## WORK ITEM
The lines to find are those in the entries that hold the word "PBEsol"; copy every one of them.

## SOURCE MATERIAL
Relaxed structures: MoAl5

In MoAl5, one Mo atom in 8 was replaced by Sb, Au or Bi. All runs used one cell of 48 atoms, in which the atoms and the lattice relaxed.

Sb substituting for Mo in MoAl5 (P6322), 1 in 8, relaxed in r2SCAN:
{"group": "P312", "cell": {"a": 9.805, "c": 8.94}, "sites": [["Al", "1b", 0, 0, 0.5], ["Al", "1c", "1/3", "2/3", 0], ["Al", "1d", "1/3", "2/3", 0.5], ["Al", "1e", "2/3", "1/3", 0], ["Al", "3j", 0.1663, 0.3327, 0], ["Al", "3j", 0.3299, 0.1649, 0], ["Al", "3k", 0.016, 0.508, 0.5], ["Al", "3k", 0.3135, 0.1568, 0.5], ["Al", "6l", 0.0107, 0.1685, 0.2471], ["Al", "6l", 0.1701, 0.4967, 0.2472], ["Al", "6l", 0.3404, 0.0045, 0.749], ["Al", "6l", 0.4965, 0.159, 0.2407], ["Mo", "1a", 0, 0, 0], ["Mo", "3j", 0.0051, 0.5025, 0], ["Mo", "3k", 0.1666, 0.3333, 0.5], ["Sb", "1f", "2/3", "1/3", 0.5]]}

Sb substituting for Mo in MoAl5 (P6322), 1 in 8, relaxed in PBEsol:
{"group": "P312", "cell": {"a": 9.82, "c": 8.934}, "sites": [["Al", "1a", 0, 0, 0], ["Al", "1c", "1/3", "2/3", 0], ["Al", "1d", "1/3", "2/3", 0.5], ["Al", "1f", "2/3", "1/3", 0.5], ["Al", "3j", 0.0163, 0.5081, 0], ["Al", "3j", 0.3129, 0.1565, 0], ["Al", "3k", 0.1665, 0.333, 0.5], ["Al", "3k", 0.3293, 0.1647, 0.5], ["Al", "6l", 0.012, 0.1687, 0.7471], ["Al", "6l", 0.1696, 0.4962, 0.7472], ["Al", "6l", 0.341, 0.0045, 0.2488], ["Al", "6l", 0.4964, 0.1588, 0.7401], ["Mo", "1b", 0, 0, 0.5], ["Mo", "3j", 0.1666, 0.3332, 0], ["Mo", "3k", 0.0054, 0.5027, 0.5], ["Sb", "1e", "2/3", "1/3", 0]]}

Sb substituting for Mo in MoAl5 (P6322), 1 in 8, relaxed in HSE06:
{"group": "P312", "cell": {"a": 9.83, "c": 8.932}, "sites": [["Al", "1a", 0, 0, 0], ["Al", "1c", "1/3", "2/3", 0], ["Al", "1d", "1/3", "2/3", 0.5], ["Al", "1f", "2/3", "1/3", 0.5], ["Al", "3j", 0.0168, 0.5084, 0], ["Al", "3j", 0.3116, 0.1558, 0], ["Al", "3k", 0.1666, 0.3331, 0.5], ["Al", "3k", 0.3293, 0.1647, 0.5], ["Al", "6l", 0.0132, 0.1691, 0.7469], ["Al", "6l", 0.1699, 0.496, 0.747], ["Al", "6l", 0.3419, 0.005, 0.2486], ["Al", "6l", 0.4966, 0.1584, 0.74], ["Mo", "1b", 0, 0, 0.5], ["Mo", "3j", 0.1666, 0.3331, 0], ["Mo", "3k", 0.0059, 0.5029, 0.5], ["Sb", "1e", "2/3", "1/3", 0]]}

Au substituting for Mo in MoAl5 (P6322), 1 in 8, relaxed in r2SCAN:
{"group": "P312", "cell": {"a": 9.741, "c": 8.903}, "sites": [["Al", "1b", 0, 0, 0.5], ["Al", "1c", "1/3", "2/3", 0], ["Al", "1d", "1/3", "2/3", 0.5], ["Al", "1e", "2/3", "1/3", 0], ["Al", "3j", 0.1665, 0.333, 0], ["Al", "3j", 0.3325, 0.1662, 0], ["Al", "3k", 0.0071, 0.5036, 0.5], ["Al", "3k", 0.3238, 0.1619, 0.5], ["Al", "6l", 0.0001, 0.3364, 0.7497], ["Al", "6l", 0.0062, 0.1679, 0.2489], ["Al", "6l", 0.166, 0.4973, 0.249], ["Al", "6l", 0.5034, 0.1657, 0.2441], ["Au", "1f", "2/3", "1/3", 0.5], ["Mo", "1a", 0, 0, 0], ["Mo", "3j", 0.0044, 0.5022, 0], ["Mo", "3k", 0.1662, 0.3324, 0.5]]}

Au substituting for Mo in MoAl5 (P6322), 1 in 8, relaxed in PBEsol:
{"group": "P312", "cell": {"a": 9.753, "c": 8.896}, "sites": [["Al", "1a", 0, 0, 0], ["Al", "1d", "1/3", "2/3", 0.5], ["Al", "1e", "2/3", "1/3", 0], ["Al", "1f", "2/3", "1/3", 0.5], ["Al", "3j", 0.0002, 0.5001, 0], ["Al", "3j", 0.1672, 0.3344, 0], ["Al", "3k", 0.1717, 0.3434, 0.5], ["Al", "3k", 0.3408, 0.1704, 0.5], ["Al", "6l", 0.1653, 0.506, 0.2487], ["Al", "6l", 0.168, 0.0046, 0.244], ["Al", "6l", 0.3336, 0.0037, 0.7496], ["Al", "6l", 0.4989, 0.1634, 0.249], ["Au", "1b", 0, 0, 0.5], ["Mo", "1c", "1/3", "2/3", 0], ["Mo", "3j", 0.3379, 0.1689, 0], ["Mo", "3k", 0.0011, 0.5005, 0.5]]}

Au substituting for Mo in MoAl5 (P6322), 1 in 8, relaxed in HSE06:
{"group": "P312", "cell": {"a": 9.76, "c": 8.9}, "sites": [["Al", "1a", 0, 0, 0], ["Al", "1d", "1/3", "2/3", 0.5], ["Al", "1e", "2/3", "1/3", 0], ["Al", "1f", "2/3", "1/3", 0.5], ["Al", "3j", 0.1672, 0.3345, 0], ["Al", "3j", 0.5001, 0.0001, 0], ["Al", "3k", 0.1723, 0.3446, 0.5], ["Al", "3k", 0.3408, 0.1704, 0.5], ["Al", "6l", 0.165, 0.5066, 0.2488], ["Al", "6l", 0.1679, 0.005, 0.2432], ["Al", "6l", 0.3333, 0.0042, 0.7492], ["Al", "6l", 0.4989, 0.1633, 0.249], ["Au", "1b", 0, 0, 0.5], ["Mo", "1c", "1/3", "2/3", 0], ["Mo", "3j", 0.3383, 0.1691, 0], ["Mo", "3k", 0.0012, 0.5006, 0.5]]}

Bi substituting for Mo in MoAl5 (P6322), 1 in 8, relaxed in r2SCAN:
{"group": "P312", "cell": {"a": 9.838, "c": 8.951}, "sites": [["Al", "1b", 0, 0, 0.5], ["Al", "1c", "1/3", "2/3", 0], ["Al", "1d", "1/3", "2/3", 0.5], ["Al", "1e", "2/3", "1/3", 0], ["Al", "3j", 0.1664, 0.3329, 0], ["Al", "3j", 0.3281, 0.164, 0], ["Al", "3k", 0.0197, 0.5099, 0.5], ["Al", "3k", 0.3097, 0.1549, 0.5], ["Al", "6l", 0.0124, 0.1687, 0.2469], ["Al", "6l", 0.171, 0.4966, 0.2468], ["Al", "6l", 0.3415, 0.0051, 0.7487], ["Al", "6l", 0.4938, 0.1565, 0.2376], ["Bi", "1f", "2/3", "1/3", 0.5], ["Mo", "1a", 0, 0, 0], ["Mo", "3j", 0.0061, 0.5031, 0], ["Mo", "3k", 0.1667, 0.3334, 0.5]]}

Bi substituting for Mo in MoAl5 (P6322), 1 in 8, relaxed in PBEsol:
{"group": "P312", "cell": {"a": 9.852, "c": 8.944}, "sites": [["Al", "1a", 0, 0, 0], ["Al", "1d", "1/3", "2/3", 0.5], ["Al", "1e", "2/3", "1/3", 0], ["Al", "1f", "2/3", "1/3", 0.5], ["Al", "3j", 0.0001, 0.5, 0], ["Al", "3j", 0.1696, 0.3391, 0], ["Al", "3k", 0.1787, 0.3573, 0.5], ["Al", "3k", 0.3532, 0.1766, 0.5], ["Al", "6l", 0.1644, 0.5115, 0.2469], ["Al", "6l", 0.1771, 0.004, 0.2372], ["Al", "6l", 0.3284, 0.0038, 0.7486], ["Al", "6l", 0.5039, 0.1628, 0.2469], ["Bi", "1b", 0, 0, 0.5], ["Mo", "1c", "1/3", "2/3", 0], ["Mo", "3j", 0.3398, 0.1699, 0], ["Mo", "3k", 0.5, 0, 0.5]]}

Bi substituting for Mo in MoAl5 (P6322), 1 in 8, relaxed in HSE06:
{"group": "P312", "cell": {"a": 9.862, "c": 8.941}, "sites": [["Al", "1b", 0, 0, 0.5], ["Al", "1c", "1/3", "2/3", 0], ["Al", "1e", "2/3", "1/3", 0], ["Al", "1f", "2/3", "1/3", 0.5], ["Al", "3j", 0.1793, 0.3587, 0], ["Al", "3j", 0.3536, 0.1768, 0], ["Al", "3k", 0.1696, 0.3392, 0.5], ["Al", "3k", 0.5001, 0.0001, 0.5], ["Al", "6l", 0.164, 0.5124, 0.7468], ["Al", "6l", 0.1774, 0.0047, 0.7369], ["Al", "6l", 0.3279, 0.0042, 0.2484], ["Al", "6l", 0.5041, 0.1625, 0.7468], ["Bi", "1a", 0, 0, 0], ["Mo", "1d", "1/3", "2/3", 0.5], ["Mo", "3j", 0.0001, 0.5, 0], ["Mo", "3k", 0.3402, 0.1701, 0.5]]}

## SOLUTION FOR THIS TASK
Sb substituting for Mo in MoAl5 (P6322), 1 in 8, relaxed in PBEsol:
Au substituting for Mo in MoAl5 (P6322), 1 in 8, relaxed in PBEsol:
Bi substituting for Mo in MoAl5 (P6322), 1 in 8, relaxed in PBEsol:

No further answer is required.